*Problems and tasks*:
1) List every argument that the usage message of main.py in the CZ4045 assignment page below accepts.
2) According to the CZ4045 assignment page below, how many posts does QueryResults.csv contain?

Coder Social home page Coder Social logo

cz4045's Introduction

CZ4045 Assignment: Online Forum Data Processing

0. Download links

- Library used: NLTK

***********************************************************
$ pip2 install --user --upgrade nltk
$ python2 -m nltk.downloader all
***********************************************************

- Dataset

The following link contains two folders, raw_data and tagged_data.
Please place these two folders under source_code/, as explained
below.

***********************************************************
https://github.com/nguyenhuyanhh/cz4045/releases/download/release/source_code_data.zip
***********************************************************

- Installation guide

Setup Python and NLTK if you haven't done so.
Then, extract the zip download/ clone the repository:

***********************************************************
$ git clone https://github.com/nguyenhuyanhh/cz4045.git
***********************************************************

Then download the dataset and place into the appropriate location
as mentioned above.

1. Project Structure and Documentation

The file structure of this project is as follows:

***********************************************************
source_code/
    raw_data/
        query.sql               # SQL query
        QueryResults.csv        # raw data
                                  (1754 posts)
        TokenTagRaw.csv         # raw annotation data
                                  (100 posts)
        IrregularTokenSent.csv  # irregular tokens
                                  sentences (10)
    tagged_data/
        [100 tagged files]
        Annotation Notes.txt    # some annotation notes
    dataset.py
    stem_and_pos.py
    tokenizer.py
    test.py
    main.py                     # main calling script
report/
    [report materials]
***********************************************************

Calling just the main script (by running $ python source_code/main.py)
would print out this command-line usage:

***********************************************************
$ python2 source_code/main.py
Invalid arguments! Exiting...
usage: main.py [report|stempos|test|eval|tokenize|
                irregular|commonX]
            report          report dataset stats
            stempos         stemming and POS tagging
                            on dataset
            test            test the tokenizer
            eval            evaluate the tokenizer
                            on annotated dataset
            tokenize        tokenize the dataset,
                            output irregular tokens
            irregular       POS tagging on sentences
                            with irregular tokens
            commonX         get the most common X
                            libraries from the dataset
***********************************************************

2. Sample Project Runs

Reporting of dataset statistics:

***********************************************************
$ python2 source_code/main.py report
Number of questions: 500
Number of answers: 1254
Average number of answers per questions: 2.508
Questions with 1 answer: 259
Questions with 2 answers: 107
Questions with 3 or more answers: 134
***********************************************************

Stemming and POS tagging on the dataset (there are four separate print outputs
--- 10 random sentences, top 20 words before stemming, top 20 words after
stemming, the original words):

***********************************************************
$ python2 source_code/main.py stempos
[[('You', 'PRP'), ('are', 'VBP'), ('being', 'VBG'),
('tricked', 'VBN')...]]
[('', 20481), ('I', 947),...]]
[('', 20481), ('I', 947),...]]
[[''], ['I'], ...]]
***********************************************************

Testing of the tokenizer:

***********************************************************
$ python2 source_code/main.py test
................................................

*Data shown*:
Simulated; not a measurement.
{"formula": "FeAlF6", "space_group": "P-31c", "property": "refractive index and optical absorption", "method": {"name": "r²SCAN+U by independent particles, moved to HSE06's gap, without excitons, local fields, phonons or spin–orbit coupling", "program": "dft", "known_error": "We have no test on magnets, and in our tests on 54 other crystals with direct gaps over 1.2 eV, it missed the refractive index measured below the gap by 3% on average."}, "notes": ["In a magnet one shift for all transitions is crude, and those within an ion's own shell, which colour many such crystals, are missing.", "The onsets share the error of HSE06's gap. In our tests on 44 magnetic insulators of 3d metals, HSE06 missed the measured gap, mostly an edge of absorption, by 0.7 eV on average, and was usually too wide.", "Coordinates of k are in the reciprocal axes of the conventional cell.", "The remaining notes are on the crystal's structure and ground state.", "In our tests on five chlorides and bromides, the gap in r²SCAN with a U was up to 1.5 eV too narrow. We have tested no fluoride, whose gap may be several eV too narrow.", "r²SCAN+U can choose the wrong magnetic order, or give one to a crystal that really has none."], "caution": "The crystal's structure or ground state is in some doubt; see the notes after the results.", "values": {"refractive_index_at_long_wavelengths": 1.5, "electronic_permittivity": 2.25, "refractive_index_at_589_nm": 1.51, "refractive_index_at_589_nm_by_polarisation": {"across c": 1.51, "along c": 1.53}, "birefringence_at_long_wavelengths": 0.017, "birefringence_at_589_nm": 0.019, "abbe_number": 48, "onset_of_direct_absorption_at_1_per_μm_eV": 5.56, "onset_above_band_gap_eV": 0.01, "onset_of_direct_absorption_at_10_per_μm_eV": 5.69, "direct_absorption_at_589_nm_per_μm": 0, "efficiency_of_an_ideal_solar_cell_0.5_μm_thick_by_direct_absorption_percent": 0.0}, "structure": {"cell": {"a": 4.797, "c": 8.834}, "sites": [["Fe", "2c", "1/3", "2/3", 0.25], ["Al", "2b", 0, 0, 0], ["F", "12i", 0.0319, 0.3223, 0.1187]], "relaxed_in": "r²SCAN+U (U = 2.5 eV on Fe)", "starting_structure": "a calculated one from the Alexandria database"}, "ground_state": {"method": "r²SCAN+U", "program": "dft", "energy_above_hull_meV_per_atom": 30, "magnetic_order": "antiferromagnetic"}, "notes_on_the_results": {"notes": ["Every transition is moved up by 1.40 eV, which makes the least direct gap 5.55 eV, as in HSE06. That is also its band gap.", "The transition across r²SCAN+U's least direct gap, at a point near k = (0.67, −0.33, 0.27), is weak: its Kane energy 2|p|²/m is 0.02 eV, as a mean over polarisations (0.00 across c and 0.06 along c). No transition at that point up to 3.0 eV higher has a mean Kane energy of 1 eV.", "The polarisations' onsets lie close together: their spread, from where one reaches 1 per μm to where all do, is 0.03 eV.", "Up to 13 eV, the mean ε₂, smoothed by 0.1 eV, has peaks of 1.5 at 6.1 eV, 1.4 at 7.2 eV and 1.3 at 9.6 eV.", "The remaining notes are on the crystal's structure and ground state.", "Another structure of this formula, one from Alexandria in space group R-3, lies 17 meV per atom below the crystal."]}, "run_times": {"this_property": ["HSE06 single point with band energies (16 atoms, 48 k-points, bands at 4 k-points, spin-polarised): 62 s on 16 vCPUs (AMD EPYC).", "r²SCAN+U single point with independent-particle optics (16 atoms, 320 k-points, 113 bands, k·p interpolation between the k-points, spin-polarised): 31 s on 16 vCPUs (AMD EPYC).", "r²SCAN+U single point with independent-particle optics (16 atoms, 320 k-points, 1 k-point for the optics, 36 empty bands, spin-polarised): 27 s on 16 vCPUs (AMD EPYC).", "Together these used 32 vCPU-minutes."]}}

0.2045, 0.4558], ["O", 0.8097, 0.7743, 0.6516], ["Al", 0.5742, 0.7464, 0.7485], ["O", 0.3529, 0.5077, 0.4943], ["N", 0.4042, 0.3225, 0.7175], ["N", 0.3753, 0.3806, 0.4179], ["Ca", 0.5242, 0.9534, 0.9333], ["Al", 0.7956, 0.4536, 0.703], ["Ca", 0.6634, 0.186, 0.9118], ["Al", 0.445, 0.2566, 0.8275], ["N", 0.5667, 0.5066, 0.4482], ["Ca", 0.224, 0.8049, 0.5813], ["O", 0.0475, 0.0111, 0.4441], ["O", 0.9811, 0.9694, 0.6732], ["O", 0.4986, 0.1769, 0.961], ["O", 0.2191, 0.3979, 0.7737], ["O", 0.9076, 0.0248, 0.5241], ["Al", 0.8831, 0.4021, 0.9343], ["O", 0.2834, 0.2316, 0.8202], ["O", 0.2561, 0.8111, 0.4315], ["Al", 0.1547, 0.5016, 0.9046], ["O", 0.6117, 0.6423, 0.9833], ["Al", 0.2006, 0.5494, 0.6118], ["O", 0.511, 0.1942, 0.6511], ["Al", 0.1739, 0.3573, 0.8262], ["Al", 0.4887, 0.6089, 0.4843], ["Ca", 0.9432, 0.342, 0.6312], ["O", 0.2742, 0.5922, 0.5673], ["Al", 0.4301, 0.1821, 0.6942], ["O", 0.8101, 0.1397, 0.7779], ["Al", 0.2289, 0.5882, 0.5184], ["Ca", 0.9273, 0.6805, 0.9082], ["N", 0.7187, 0.0303, 0.6692], ["O", 0.6719, 0.8737, 0.5234], ["Al", 0.8225, 0.3602, 0.5324], ["N", 0.6148, 0.6045, 0.5204], ["O", 0.053, 0.7369, 0.959], ["O", 0.9437, 0.3053, 0.9686], ["O", 0.7998, 0.3251, 0.8999]]}, "definitions": "The barrier for holes is the channel's valence edge less the insulator's, and that for electrons is the insulator's conduction edge less the channel's. By our own rule, the glass's valence edge passes over one filled level for every 20 anions, which in oxides usually puts it 0.2 to 0.7 eV under the highest, and with nitrogen can put it further. Its conduction edge passes over up to as many empty levels that are spread over fewer than ten atoms.", "run_times": ["r²SCAN and HSE06 on the channel's crystal in our DFT code (8 atoms): 120 s on 16 vCPUs (Intel Xeon).", "melt, quench and vibrations of the glass with PET-MAD, 6 runs (124 atoms): 1,852 to 2,808 s each on 4 vCPUs (AMD EPYC).", "r²SCAN relaxation of the glass in our DFT code, 6 runs (124 atoms): 106 to 461 s each on 16 vCPUs (AMD EPYC, Intel Xeon).", "levels of the glass in our DFT code, once with HSE06 and twice with dielectric-dependent PBE0, 6 runs (124 atoms): 264 to 520 s each on 16 vCPUs (AMD EPYC).", "melt and quench of the insulator on the channel with PET-MAD, 10 runs (239 atoms): 692 to 1,251 s each on 16 vCPUs (AMD EPYC, Intel Xeon).", "r²SCAN relaxation of the stack in our DFT code, 10 runs (239 atoms): 143 to 732 s each on 16 vCPUs (AMD EPYC, Intel Xeon)."]}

*Task-by-task results*:
1) report, stempos, test, eval, tokenize, irregular, commonX

2) 1754 posts